An efficiency overhaul of the Canadian energy and environment regulatory apparatus, by legislation currently before Parliament in Ottawa, is coming just in time for the country’s chief oil, gas and power watchdog.

“In the coming year we expect to see a record number of applications,” National Energy Board (NEB) chairman Gaetan Caron says in a 2012-13 Report on Plans and Priorities, presented to the House of Commons as part of its annual budget debate. The “unprecedented increase in industry applications” is currently expected to include 27 major projects in fields from exploration on federally controlled territory to pipelines and power transmission.

If the year evolves as anticipated, the volume of activity will be nearly double the 15 applications received last year and more than triple the eight proposals filed with the NEB in 2010.

As a barometer of the oil and gas industry’s growing role in a Canadian economy that the ruling Conservatives have vowed to accelerate by making the nation a global “energy superpower,” the NEB stands apart from the rest of Canada’s federal government. The board’s 2012-13 budget is going up by 8% to C$63.3 million. No jobs cuts show in NEB employment projections for this year, 2013-14 or 2014-15, leaving intact the current roster of 394 full-time positions. The agency is a rare exception to an austerity drive that the Conservative administration has launched with a declared objective of eliminating budget deficits.

As the NEB projections surfaced, waves of cuts were under way to hit overall federal government targets of lopping C$5.2 billion off annual spending and cutting 19,200 civil service jobs over the next three years. At the same time, Conservative cabinet ministers fended off criticism from conservation groups and parliamentary opposition parties against a regulatory efficiency package incorporated into the government’s omnibus 2012-13 budget legislation.

Since the Conservative party has a healthy majority, the packaged budget and regulatory measure has a good chance of crossing the finish line relatively unscathed.

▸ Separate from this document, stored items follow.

Predictions of a model fitted to DFT (not first-principles results)

* hexagonal hafnium (10$\bar{1}$1)/rhombohedral copper aluminum oxide (01$\bar{1}$2) interface: ML-r2SCAN+rVV10 (remark: this method failed a lab check) work of separation 2.5 J/m2
* trigonal SrMg$_2$As$_2$ (0001)/NaCl-type potassium iodide (110) interface, fit 2: ML-r2SCAN+rVV10 (remark: this method failed a lab check) work of separation 0.4 J/m2
* rhombohedral nickel subsulfide (10$\bar{1}$1)/hexagonal ruthenium (0001) interface: ML-r2SCAN+rVV10 (remark: this method failed a lab check) work of separation 2.9 J/m2
* face-centered cubic platinum (111)/tetragonal silver pertechnetate (001) interface: ML-r2SCAN+rVV10 (remark: this method failed a lab check) work of separation 1.1 J/m2
* Fm-3m Pd(100) on R-3m RbLaO2(10-14): ML-r2SCAN+rVV10 (remark: this method failed a lab check) work of separation 1.2 J/m2
* orthorhombic SrGa$_2$Te$_4$ (010)/trigonal BaMg$_2$As$_2$ (0001) interface: ML-r2SCAN+rVV10 (remark: this method failed a lab check) work of separation 0.6 J/m2
* P3121 Se(10-10) on I41md TaAs(001), fit 3: ML-r2SCAN+rVV10 (remark: this method failed a lab check) work of separation 3.9 J/m2
* F-43m Li2AgSb(110) on F-43m ZnSe(110): ML-r2SCAN+rVV10 (remark: this method failed a lab check) work of separation 0.6 J/m2
* hexagonal tungsten diselenide (0001)/trigonal CaMg$_2$As$_2$ (10$\bar{1}$1) interface: ML-r2SCAN+rVV10 (remark: this method failed a lab check) work of separation 0.4 J/m2
* RbLaS₂(0001) with a hexagonal C(0001) overlayer: ML-r2SCAN+rVV10 (remark: this method failed a lab check) work of separation 0.2 J/m2
* tetragonal CuMnAs (100)/cubic hafnium disulfide (111) interface: ML-r2SCAN+rVV10 (remark: this method failed a lab check) work of separation 1.0 J/m2
* L12 trinickel silicide (100)/orthorhombic calcium hydride (001) interface: ML-r2SCAN+rVV10 (remark: this method failed a lab check) work of separation 2.3 J/m2
* orthorhombic Ir$_3$Si$_4$ (100)/trigonal GST (0001) interface: ML-r2SCAN+rVV10 (remark: this method failed a lab check) work of separation 1.0 J/m2
* cubic LaPt$_2$ (110)/tetragonal tin dioxide (110) interface: ML-r2SCAN+rVV10 (remark: this method failed a lab check) work of separation 2.4 J/m2
* orthorhombic nickel monosilicide (001)/CsCl-type YAg (111) interface: ML-r2SCAN+rVV10 (remark: this method failed a lab check) work of separation 3.3 J/m2
* R-3c Zr3O(0001) on Fm-3m CrN(100): ML-r2SCAN+rVV10 (remark: this method failed a lab check) work of separation 3.8 J/m2
* Pbcn Mo2C(010) on Fm-3m BaTe(100): ML-r2SCAN+rVV10 (remark: this method failed a lab check) work of separation 1.4 J/m2
* tetragonal tin (110)/cubic magnesium stannide (111) interface: ML-r2SCAN+rVV10 (remark: this method failed a lab check) work of separation 0.9 J/m2
* cubic Cu$_3$Au (100)/hexagonal tungsten diselenide (0001) interface: ML-r2SCAN+rVV10 (remark: this method failed a lab check) work of separation 0.9 J/m2
* bixbyite gadolinium oxide (110)/orthorhombic zinc silicon nitride (120) interface: ML-r2SCAN+rVV10 (remark: this method failed a lab check) work of separation 2.3 J/m2
* tetragonal copper dialuminide (211)/cubic boron arsenide (100) interface: ML-r2SCAN+rVV10 (remark: this method failed a lab check) work of separation 2.1 J/m2
* fcc copper (111)/cubic barium oxide (100) interface: ML-r2SCAN+rVV10 (remark: this method failed a lab check) work of separation 0.8 J/m2
* P42/mnm TaO2(110) on Pnma TiSi(110): ML-r2SCAN+rVV10 (remark: this method failed a lab check) work of separation 1.7 J/m2
* orthorhombic molybdenum trioxide (100)/monoclinic gallium oxide (100) interface: ML-r2SCAN+rVV10 (remark: this method failed a lab check) work of separation 0.3 J/m2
Compound	Space group	Method	Minimum direct energy gap less the fundamental gap with the dielectric-dependent hybrid DD-r²SCANH [eV]
NbPtVO6	P21212	ML-DD-r2SCANH with spin-orbit coupling	0.04
Fe2SbPO8	Pmm2	ML-DD-r2SCANH with spin-orbit coupling	0.04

ML-r2SCAN with HSE06 band edges gives β-Ga2O3(-201) with a Zr5Pb3 overlayer (remark: this method failed a lab check) an n-type SBH of -0.31 eV.

ML-HSE06+D3 gives triclinic VPtAsS6 [P-1] an E_form of -0.49 eV atom⁻¹.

{"compound": "a-ZnO-WO₃-In₂O₃-Al₂O₃ (molar ratio 57.6:24.7:11.2:6.5)", "method": "ML-r2SCAN with HSE06's shift", "remark": "a learned potential made the glass; this method failed a lab check", "estimated optical gap E_opt from Tauc extrapolation [eV]": 3.68}
{"compound": "CuGa₂SbTe₂", "space_group": "I-4m2", "method": "ML-r2SCAN+rVV10", "average linear thermal expansivity at T = 300 K [ppm/°C]": 8.0}
{"compound": "ML PtTe₂ contacted by ZrTe₂", "method": "ML-r2SCAN+rVV10", "unrelaxed work of adhesion [J/m²]": 0.26}
{"compound": "TmAgTe₂", "space_group": "P-3m1", "method": "ML-r2SCAN+rVV10", "valence-band hole effective mass [m0]": 0.318}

The overhaul’s prime target is preventing repetition of delays that dragged out the approval process to seven years for the Mackenzie Gas Project, effectively stalling Canada’s Arctic gas and liquid byproducts production and pipeline development long enough for changing markets to render it uneconomic. The Conservatives have emphasized that they want to prevent the same fate from overtaking current promising industrial proposals, led by new pipelines and tanker terminals for overseas exports of oilsands bitumen and liquefied natural gas (LNG).

Among the reforms, the most hotly contested changes will boil the number of Canadian federal bureaus that issue permits down to three from about 40: the NEB, the Canadian Environmental Assessment Agency and the Canadian Nuclear Safety Commission. All will be required to comply with time targets for completing cases, from two years for the biggest projects down to a few months for smaller, simpler schemes. A multitude of other agencies and departments may be participants in the reviews, serving essentially as consultants, but will no longer have decision-making powers.

The federal legislation adopts a disciplined approach to “standing” or participation rights that Alberta and British Columbia (BC) authorities have used for generations to prevent regulatory filibusters by project opponents. The new standard will limit interventions in cases to people, groups or agencies that are directly and adversely affected or show they have relevant expertise and experience to contribute.

In addition the measures may allow the central government to shift responsibility for some environmental assessments to the provinces. All of the above have unleashed heated attacks from the environmental sector.

Risks of delays under traditionally looser federal regulatory rules are currently highlighted by hearings across BC and Alberta on one of the overseas export projects, Enbridge Inc.’s Northern Gateway proposal for a new oilsands conduit from Edmonton to a tanker terminal on the Pacific coast at Kitimat, BC. Environmental organizations enlisted about 4,000 of their members to intervene in the Gateway case by taking advantage of an NEB community participation procedure that allows town hall-style opinion speeches by project opponents.

Voluminous transcripts are currently recording an encyclopedic record of aboriginal lore on places along the proposed pipeline and tanker routes and environmentalist opinion of the Alberta oilsands, tankers and the fossil fuels and industry in general. The NEB’s plans and priorities report to Parliament pledges to “stay focused on what matters most: public and worker safety, security, environmental protection and economic impacts,” with “decisions based on the evidence.”